When an admitted fiber fiend goes to two fiber festivals within a week, what do you suppose happens? Well, I confess that I am three fleeces richer (or is that poorer?). I found a lovely black alpaca fleece at the Shenandoah Valley Fiber Festival at the end of September? There weren’t many alpaca fleeces for sale so I limited my purchase to just one. Then a week later, I went to the Fall Fiber Festival and Sheep Dog Trials at Montpelier and found my way to the fleece tent. I perused the bags of sheep fleeces and found my way to the alpacas. I’m not a sheep snob; I just like the oh-so-softness of alpaca. There I found a beautiful dark, chocolate brown fleece! I checked the cut ends of the fiber to make sure they were really brown and not just dirty and knew I had to have this one. Satisfied I was ready to pay and take my prize to the car. My companion was still looking so I turned around and found myself face to face with the llama fleeces. There, right in front of me, was a bag of llama, light brown with white mixed in. I sunk my hand into the bag and was rewarded with softness with just a little edge to it. I looked at the tag for the quantity and price and thought about it.

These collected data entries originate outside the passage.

## GaInLi2O4 [No. 82]
r²SCAN results
calculated energy band gap: 2.85 eV

## clinosafflorite (cobalt diarsenide)
r²SCAN results
calculated energy band gap: 0.23 eV
experimental value: band gap = 0.35 eV (thermal gap, approximate)

## PbCaSr2Te4 [No. 10], under uniaxial strain of +1.5% in the [001] direction, other dimensions fixed
GGA-PBEsol results
calculated energy band gap: 1.93 eV

## MgSrSSe [No. 160]
HSE results
calculated energy band gap: 3.42 eV

## InPt2TiCa [No. 119]
HSE results
calculated energy band gap: 0.00 eV

## scandium aluminate [No. 26], keeping the YAlO3 lattice
GGA-PBEsol results
calculated energy band gap: 3.52 eV

## Cd3ZnSe4 [I-42m]
TASK results
calculated energy band gap: 2.07 eV

## strontium carbonate [No. 160], biaxially strained by -2.25% in the (11-20) plane, cell otherwise fixed
HSE results
calculated energy band gap: 6.35 eV

## Al2AgZr [No. 123], keeping the ZrCuAl2 lattice
HISS results
calculated energy band gap: 0.00 eV

## LiPd2Pt [No. 123]
PBEsol+SOC results
calculated energy band gap: 0.00 eV

## Zr4V2C3 [P31m]
HSE results
calculated energy band gap: 0.00 eV

## AgZn3InSe5 [P1]
HSE results
calculated energy band gap: 1.74 eV

## YLa2Mg [No. 99]
SOGGA results
calculated energy band gap: 0.00 eV

## dinickel boride [No. 140]
MS1 results
calculated energy band gap: 0.00 eV
experimental value: band gap = 0 eV (metallic, no gap)

## WTa7 [No. 65]
HSE results
calculated energy band gap: 0.00 eV

## YInSTe [R3m]
r²SCAN results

“Hmmm, do I really need this one? I was only looking for black and brown alpacas. I have those. But llama is so exotic. And the price is a great deal.”
Needless to say, the devil’s advocate won out and I came home with both.
Purchasing a fleece is the easy part. Washing it is a little more taxing. I decided to start with the brown one since it was the smallest quantity. I put about half in my homemade wash basket and after a few washes and rinses; I spread the fleece on my drying racks to dry. (For more details, read my post “How to Wash an Alpaca” from December 2012.) After about three days, it was dry so I started to pull apart the tangles and remove the little pieces of vegetation. I spent about four hours working on the fleece on just one rack! I should have remembered the old painter’s adage, “Surface preparation is the most important part of the job.” I decided to spend some time separating the locks, shaking out the loose dirt, and pulling out the bits of vegetation on the remaining unwashed portion. What a difference it made! I only had to wash once, rinse once, and condition once. The first half required four trips in the water. Every time I wash some fiber, I always refine my technique. I wonder how long it will be before I get it right.
So while I was spending time picking out the straw, leaves, and sticks that alpacas seem to love to adorn their fleeces with, I started to think about a Robo-wash for alpacas. Can’t you see it? Put goggles on the alpaca, hook its harness to a post, and give it a shampoo before the shearing. Comb out all the vegetation and tangles. A little blow dry; and then off to the barber for a haircut. Sure would save me a lot of work!